- _Work to complete_: According to the article on the Little Rock School District teacher contract, on what date does the existing contract expire?

- _Page text_:
------------------------
LR district offers teacher contract

Shrunken, 5-page draft to be negotiated; union meets today

Baker Kurrus is shown in this May file photo.
Baker Kurrus is shown in this May file photo.

Little Rock School District leaders are proposing an abbreviated, five-page successor agreement to the current 93-page teacher contract in the state's largest school district.

That existing teacher contract -- negotiated for the 2012-15 school years between the district and the Little Rock Education Association union -- expires Oct. 31.

Baker Kurrus, superintendent of the state-controlled district, posted the proposed contract on the district's website Monday, the first day most teachers reported to work for the 2015-16 school year.

Students will start classes Monday.

Kurrus said the proposed contract is much shorter and general than the existing one.

"It recognizes the union and says we will negotiate wages and benefits, and we'll work out conditions of employment," he said. "It does have a grievance procedure in there."

Kurrus said the draft is not a final document, and it is the subject of ongoing discussions with Cathy Koehler, the elected president of the employees association, and other association leaders.

"We're obligated under our existing contract to negotiate in good faith, and that's what I intend to do," Kurrus said.

The association has scheduled a membership meeting for 5 p.m. today at the Arkansas Education Association building, 1500 W. Fourth St. in Little Rock, on the matter of a successor contract. That meeting of the private organization will be closed to the public.
------------------------
- _Given entries_:
Relaxed structures: RbAg3Te2

In RbAg3Te2, a fraction x of the Rb atoms was replaced by Cs. Every composition used one cell of 12 atoms with 2 of these sites, and the atoms and the lattice relaxed.

RbAg3Te2 (C2/m), relaxed in HSE06 (our DFT code):
{"group": "C2/m", "cell": {"a": 10.568, "b": 6.098, "c": 7.153, "beta": 90.01}, "sites": [["Ag", "2d", 0, 0.5, 0.5], ["Ag", "4f", 0.25, 0.25, 0.5], ["Rb", "2a", 0, 0, 0], ["Te", "4i", 0.1667, 0.5, 0.7813]]}

RbAg3Te2 (C2/m), relaxed in PBEsol (our DFT code):
{"group": "C2/m", "cell": {"a": 10.176, "b": 5.877, "c": 6.89, "beta": 90.01}, "sites": [["Ag", "2d", 0, 0.5, 0.5], ["Ag", "4f", 0.25, 0.25, 0.5], ["Rb", "2a", 0, 0, 0], ["Te", "4i", 0.1667, 0.5, 0.2041]]}

RbAg3Te2 (C2/m), relaxed in r2SCAN (our DFT code):
{"group": "C2/m", "cell": {"a": 10.242, "b": 5.915, "c": 7.245, "beta": 90.01}, "sites": [["Ag", "2d", 0, 0.5, 0.5], ["Ag", "4f", 0.25, 0.25, 0.5], ["Rb", "2a", 0, 0, 0], ["Te", "4i", 0.1667, 0.5, 0.2148]]}

RbAg3Te2 (C2/m), relaxed in r2SCAN+D4 (our DFT code):
{"group": "C2/m", "cell": {"a": 10.194, "b": 5.887, "c": 7.052, "beta": 90.01}, "sites": [["Ag", "2d", 0, 0.5, 0.5], ["Ag", "4f", 0.25, 0.25, 0.5], ["Rb", "2a", 0, 0, 0], ["Te", "4i", 0.1667, 0.5, 0.2068]]}

RbAg3Te2 (C2/m), relaxed in HISS (our DFT code):
{"group": "C2/m", "cell": {"a": 10.526, "b": 6.073, "c": 7.112, "beta": 90.01}, "sites": [["Ag", "2d", 0, 0.5, 0.5], ["Ag", "4f", 0.25, 0.25, 0.5], ["Rb", "2a", 0, 0, 0], ["Te", "4i", "1/6", 0.5, 0.7828]]}

RbAg3Te2 (started in C2/m), relaxed in rev-vdW-DF2 (CP2K):
{"group": "P-3m1", "cell": {"a": 6.035, "c": 6.778}, "sites": [["Ag", "3f", 0, 0.5, 0.5], ["Rb", "1a", 0, 0, 0], ["Te", "2d", "1/3", "2/3", 0.1903]]}

CsRbAg6Te4 (C2/m), relaxed in PBEsol (our DFT code):
{"group": "C2/m", "cell": {"a": 17.417, "b": 5.915, "c": 10.24, "beta": 125.96}, "sites": [["Ag", "4e", 0.25, 0.25, 0], ["Ag", "4f", 0.25, 0.25, 0.5], ["Ag", "4i", 0.2465, 0.5, 0.2484], ["Cs", "2a", 0, 0, 0], ["Rb", "2d", 0, 0.5, 0.5], ["Te", "4i", 0.1048, 0.5, 0.2777], ["Te", "4i", 0.1079, 0, 0.7689]]}

CsRbAg6Te4 (C2/m), relaxed in r2SCAN (our DFT code):
{"group": "C2/m", "cell": {"a": 18.033, "b": 5.962, "c": 10.325, "beta": 124.86}, "sites": [["Ag", "4e", 0.25, 0.25, 0], ["Ag", "4f", 0.25, 0.25, 0.5], ["Ag", "4i", 0.2457, 0.5, 0.2477], ["Cs", "2a", 0, 0, 0], ["Rb", "2d", 0, 0.5, 0.5], ["Te", "4i", 0.1097, 0.5, 0.2838], ["Te", "4i", 0.1132, 0, 0.7731]]}

CsRbAg6Te4 (C2/m), relaxed in SCAN+rVV10 (VASP):
{"group": "C2/m", "cell": {"a": 17.211, "b": 5.961, "c": 10.252, "beta": 126.22}, "sites": [["Ag", "4e", 0.25, 0.25, 0], ["Ag", "4f", 0.25, 0.25, 0.5], ["Ag", "4i", 0.2449, 0.5, 0.2412], ["Cs", "2a", 0, 0, 0], ["Rb", "2d", 0, 0.5, 0.5], ["Te", "4i", 0.1023, 0.5, 0.9272], ["Te", "4i", 0.1073, 0, 0.4497]]}

CsRbAg6Te4 (C2/m), relaxed in HISS (our DFT code):
{"group": "C2/m", "cell": {"a": 17.955, "b": 6.124, "c": 10.613, "beta": 126.13}, "sites": [["Ag", "4e", 0.25, 0.25, 0], ["Ag", "4f", 0.25, 0.25, 0.5], ["Ag", "4i", 0.2467, 0.5, 0.2491], ["Cs", "2a", 0, 0, 0], ["Rb", "2d", 0, 0.5, 0.5], ["Te", "4i", 0.1108, 0.5, 0.2835], ["Te", "4i", 0.114, 0, 0.7755]]}

CsRbAg6Te4 (C2/m), relaxed in rev-vdW-DF2 (CP2K):
{"group": "C2/m", "cell": {"a": 17.244, "b": 6.113, "c": 10.593, "beta": 127.84}, "sites": [["Ag", "4e", 0.25, 0.25, 0], ["Ag", "4f", 0.25, 0.25, 0.5], ["Ag", "4i", 0.2449, 0.5, 0.2482], ["Cs", "2a", 0, 0, 0], ["Rb", "2d", 0, 0.5, 0.5], ["Te", "4i", 0.0954, 0.5, 0.2706], ["Te", "4i", 0.1002, 0, 0.7589]]}

CsAg3Te2 (C2/m), relaxed in HSE06 (our DFT code):
{"group": "C2/m", "cell": {"a": 10.747, "b": 6.201, "c": 7.436, "beta": 90.03}, "sites": [["Ag", "2d", 0, 0.5, 0.5], ["Ag", "4f", 0.25, 0.25, 0.5], ["Cs", "2a", 0, 0, 0], ["Te", "4i", 0.1667, 0.5, 0.7662]]}

CsAg3Te2 (C2/m), relaxed in PBEsol (our DFT code):
{"group": "C2/m", "cell": {"a": 10.284, "b": 5.941, "c": 7.251, "beta": 90.02}, "sites": [["Ag", "2d", 0, 0.5, 0.5], ["Ag", "4f", 0.25, 0.25, 0.5], ["Cs", "2a", 0, 0, 0], ["Te", "4i", 0.1666, 0.5, 0.2219]]}

CsAg3Te2 (C2/m), relaxed in r2SCAN (our DFT code):
{"group": "C2/m", "cell": {"a": 10.392, "b": 6.001, "c": 7.585, "beta": 90.01}, "sites": [["Ag", "2d", 0, 0.5, 0.5], ["Ag", "4f", 0.25, 0.25, 0.5], ["Cs", "2a", 0, 0, 0], ["Te", "4i", 0.1667, 0.5, 0.2313]]}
------------------------
- _Response area_: Oct. 31